**Problem statement**
The listing below holds a line with "amorphous InGaZnO4 with" and a line with "C & Fd-3m &". Reproduce those two lines exactly, plus everything between them.
--- Records supplied Enclosed Below ---
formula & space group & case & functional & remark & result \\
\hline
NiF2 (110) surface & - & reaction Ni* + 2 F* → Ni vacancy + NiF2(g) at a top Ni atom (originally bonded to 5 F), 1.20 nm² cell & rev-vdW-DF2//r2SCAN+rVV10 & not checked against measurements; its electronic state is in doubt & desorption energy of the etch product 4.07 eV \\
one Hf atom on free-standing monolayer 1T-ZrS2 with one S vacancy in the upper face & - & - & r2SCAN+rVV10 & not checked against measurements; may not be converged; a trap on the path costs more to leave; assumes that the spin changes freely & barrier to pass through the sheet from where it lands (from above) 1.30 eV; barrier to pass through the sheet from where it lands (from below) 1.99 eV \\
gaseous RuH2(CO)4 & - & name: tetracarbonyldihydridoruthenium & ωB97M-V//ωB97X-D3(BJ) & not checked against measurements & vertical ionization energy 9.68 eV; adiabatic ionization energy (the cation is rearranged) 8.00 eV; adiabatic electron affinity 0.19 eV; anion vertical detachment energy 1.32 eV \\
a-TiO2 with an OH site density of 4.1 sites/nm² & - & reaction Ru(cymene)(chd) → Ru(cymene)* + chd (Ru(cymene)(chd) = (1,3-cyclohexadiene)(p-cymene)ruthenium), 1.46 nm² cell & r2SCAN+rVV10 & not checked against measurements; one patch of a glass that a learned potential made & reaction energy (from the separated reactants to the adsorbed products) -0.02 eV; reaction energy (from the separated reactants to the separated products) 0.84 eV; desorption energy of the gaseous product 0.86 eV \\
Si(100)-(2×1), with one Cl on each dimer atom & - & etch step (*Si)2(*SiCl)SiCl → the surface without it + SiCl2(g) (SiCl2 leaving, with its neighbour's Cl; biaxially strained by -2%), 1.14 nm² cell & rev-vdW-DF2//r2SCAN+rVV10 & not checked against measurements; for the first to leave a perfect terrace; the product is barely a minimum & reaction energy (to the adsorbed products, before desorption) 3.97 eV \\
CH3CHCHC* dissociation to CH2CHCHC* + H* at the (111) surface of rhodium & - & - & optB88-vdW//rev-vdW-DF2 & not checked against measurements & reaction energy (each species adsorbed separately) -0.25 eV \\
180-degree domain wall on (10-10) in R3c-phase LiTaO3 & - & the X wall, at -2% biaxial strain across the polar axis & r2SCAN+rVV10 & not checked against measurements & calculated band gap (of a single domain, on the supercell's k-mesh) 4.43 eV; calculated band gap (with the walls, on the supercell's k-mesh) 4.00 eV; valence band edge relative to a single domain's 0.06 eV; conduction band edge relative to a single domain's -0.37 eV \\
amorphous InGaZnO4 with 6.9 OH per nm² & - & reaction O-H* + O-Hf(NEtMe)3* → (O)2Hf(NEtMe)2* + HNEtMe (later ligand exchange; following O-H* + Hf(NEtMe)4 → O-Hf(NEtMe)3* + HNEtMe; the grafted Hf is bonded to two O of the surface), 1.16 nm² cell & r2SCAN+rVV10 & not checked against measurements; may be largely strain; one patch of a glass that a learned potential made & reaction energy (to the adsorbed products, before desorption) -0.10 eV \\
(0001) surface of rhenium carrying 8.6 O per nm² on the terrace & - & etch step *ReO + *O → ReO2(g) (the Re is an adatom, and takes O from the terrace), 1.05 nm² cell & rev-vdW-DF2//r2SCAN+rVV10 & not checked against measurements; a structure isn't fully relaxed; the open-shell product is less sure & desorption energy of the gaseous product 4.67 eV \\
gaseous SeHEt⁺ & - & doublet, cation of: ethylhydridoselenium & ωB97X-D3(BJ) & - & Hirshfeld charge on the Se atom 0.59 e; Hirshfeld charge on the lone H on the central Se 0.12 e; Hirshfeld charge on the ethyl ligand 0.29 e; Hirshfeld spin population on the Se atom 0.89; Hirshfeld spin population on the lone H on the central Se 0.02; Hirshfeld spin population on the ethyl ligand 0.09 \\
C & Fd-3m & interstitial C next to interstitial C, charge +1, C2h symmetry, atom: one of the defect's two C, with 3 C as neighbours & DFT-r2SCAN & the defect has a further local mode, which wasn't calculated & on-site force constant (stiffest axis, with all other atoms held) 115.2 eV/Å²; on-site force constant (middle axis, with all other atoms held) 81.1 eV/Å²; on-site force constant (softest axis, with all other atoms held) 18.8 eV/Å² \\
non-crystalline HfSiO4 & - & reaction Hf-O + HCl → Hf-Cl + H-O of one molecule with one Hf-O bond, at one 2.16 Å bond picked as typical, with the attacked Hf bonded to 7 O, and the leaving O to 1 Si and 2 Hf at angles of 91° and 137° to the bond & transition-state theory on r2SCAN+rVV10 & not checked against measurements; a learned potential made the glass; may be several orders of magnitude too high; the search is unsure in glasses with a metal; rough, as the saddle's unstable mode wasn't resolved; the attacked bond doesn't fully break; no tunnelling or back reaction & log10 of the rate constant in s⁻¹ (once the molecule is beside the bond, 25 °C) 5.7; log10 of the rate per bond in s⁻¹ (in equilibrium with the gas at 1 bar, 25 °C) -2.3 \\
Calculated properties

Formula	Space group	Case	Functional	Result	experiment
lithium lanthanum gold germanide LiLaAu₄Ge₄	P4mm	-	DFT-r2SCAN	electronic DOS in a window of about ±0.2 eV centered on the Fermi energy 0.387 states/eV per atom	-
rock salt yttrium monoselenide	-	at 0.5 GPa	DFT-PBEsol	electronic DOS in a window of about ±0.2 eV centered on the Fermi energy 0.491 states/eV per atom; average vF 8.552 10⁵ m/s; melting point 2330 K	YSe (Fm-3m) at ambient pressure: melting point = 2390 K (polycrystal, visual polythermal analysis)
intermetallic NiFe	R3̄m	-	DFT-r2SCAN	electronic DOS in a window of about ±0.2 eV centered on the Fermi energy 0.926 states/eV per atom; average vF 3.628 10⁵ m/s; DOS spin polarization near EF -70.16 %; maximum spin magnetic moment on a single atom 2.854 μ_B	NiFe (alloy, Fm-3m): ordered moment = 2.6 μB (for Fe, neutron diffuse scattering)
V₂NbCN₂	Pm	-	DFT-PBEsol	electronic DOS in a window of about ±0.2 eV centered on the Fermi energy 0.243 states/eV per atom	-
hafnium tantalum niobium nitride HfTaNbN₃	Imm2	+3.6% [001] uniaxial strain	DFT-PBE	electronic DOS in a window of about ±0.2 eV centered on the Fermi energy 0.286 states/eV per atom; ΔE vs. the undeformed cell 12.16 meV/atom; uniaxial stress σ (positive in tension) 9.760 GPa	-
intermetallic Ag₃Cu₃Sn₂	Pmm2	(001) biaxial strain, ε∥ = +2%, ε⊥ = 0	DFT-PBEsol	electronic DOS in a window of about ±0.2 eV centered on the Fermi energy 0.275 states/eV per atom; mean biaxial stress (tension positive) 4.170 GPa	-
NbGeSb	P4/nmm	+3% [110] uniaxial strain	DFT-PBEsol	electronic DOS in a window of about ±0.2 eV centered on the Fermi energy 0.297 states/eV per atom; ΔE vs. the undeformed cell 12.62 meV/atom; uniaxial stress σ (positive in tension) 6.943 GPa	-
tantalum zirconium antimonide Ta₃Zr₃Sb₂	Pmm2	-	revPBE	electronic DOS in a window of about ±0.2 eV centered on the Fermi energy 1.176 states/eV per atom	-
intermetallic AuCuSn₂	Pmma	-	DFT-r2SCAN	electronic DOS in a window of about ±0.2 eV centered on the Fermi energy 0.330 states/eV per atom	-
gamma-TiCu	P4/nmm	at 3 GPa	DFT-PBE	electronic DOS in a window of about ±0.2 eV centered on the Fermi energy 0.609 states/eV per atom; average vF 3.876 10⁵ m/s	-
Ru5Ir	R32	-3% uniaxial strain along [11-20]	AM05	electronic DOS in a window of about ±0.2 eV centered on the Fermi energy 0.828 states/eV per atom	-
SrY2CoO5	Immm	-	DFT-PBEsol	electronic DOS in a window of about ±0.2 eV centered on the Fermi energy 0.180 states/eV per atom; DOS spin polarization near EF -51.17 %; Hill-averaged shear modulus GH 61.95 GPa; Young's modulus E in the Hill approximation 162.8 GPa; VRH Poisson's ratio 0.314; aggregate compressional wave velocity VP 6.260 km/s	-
--- End of Enclosed Records supplied ---
**Written solution**
amorphous InGaZnO4 with 6.9 OH per nm² & - & reaction O-H* + O-Hf(NEtMe)3* → (O)2Hf(NEtMe)2* + HNEtMe (later ligand exchange; following O-H* + Hf(NEtMe)4 → O-Hf(NEtMe)3* + HNEtMe; the grafted Hf is bonded to two O of the surface), 1.16 nm² cell & r2SCAN+rVV10 & not checked against measurements; may be largely strain; one patch of a glass that a learned potential made & reaction energy (to the adsorbed products, before desorption) -0.10 eV \\
(0001) surface of rhenium carrying 8.6 O per nm² on the terrace & - & etch step *ReO + *O → ReO2(g) (the Re is an adatom, and takes O from the terrace), 1.05 nm² cell & rev-vdW-DF2//r2SCAN+rVV10 & not checked against measurements; a structure isn't fully relaxed; the open-shell product is less sure & desorption energy of the gaseous product 4.67 eV \\
gaseous SeHEt⁺ & - & doublet, cation of: ethylhydridoselenium & ωB97X-D3(BJ) & - & Hirshfeld charge on the Se atom 0.59 e; Hirshfeld charge on the lone H on the central Se 0.12 e; Hirshfeld charge on the ethyl ligand 0.29 e; Hirshfeld spin population on the Se atom 0.89; Hirshfeld spin population on the lone H on the central Se 0.02; Hirshfeld spin population on the ethyl ligand 0.09 \\
C & Fd-3m & interstitial C next to interstitial C, charge +1, C2h symmetry, atom: one of the defect's two C, with 3 C as neighbours & DFT-r2SCAN & the defect has a further local mode, which wasn't calculated & on-site force constant (stiffest axis, with all other atoms held) 115.2 eV/Å²; on-site force constant (middle axis, with all other atoms held) 81.1 eV/Å²; on-site force constant (softest axis, with all other atoms held) 18.8 eV/Å² \\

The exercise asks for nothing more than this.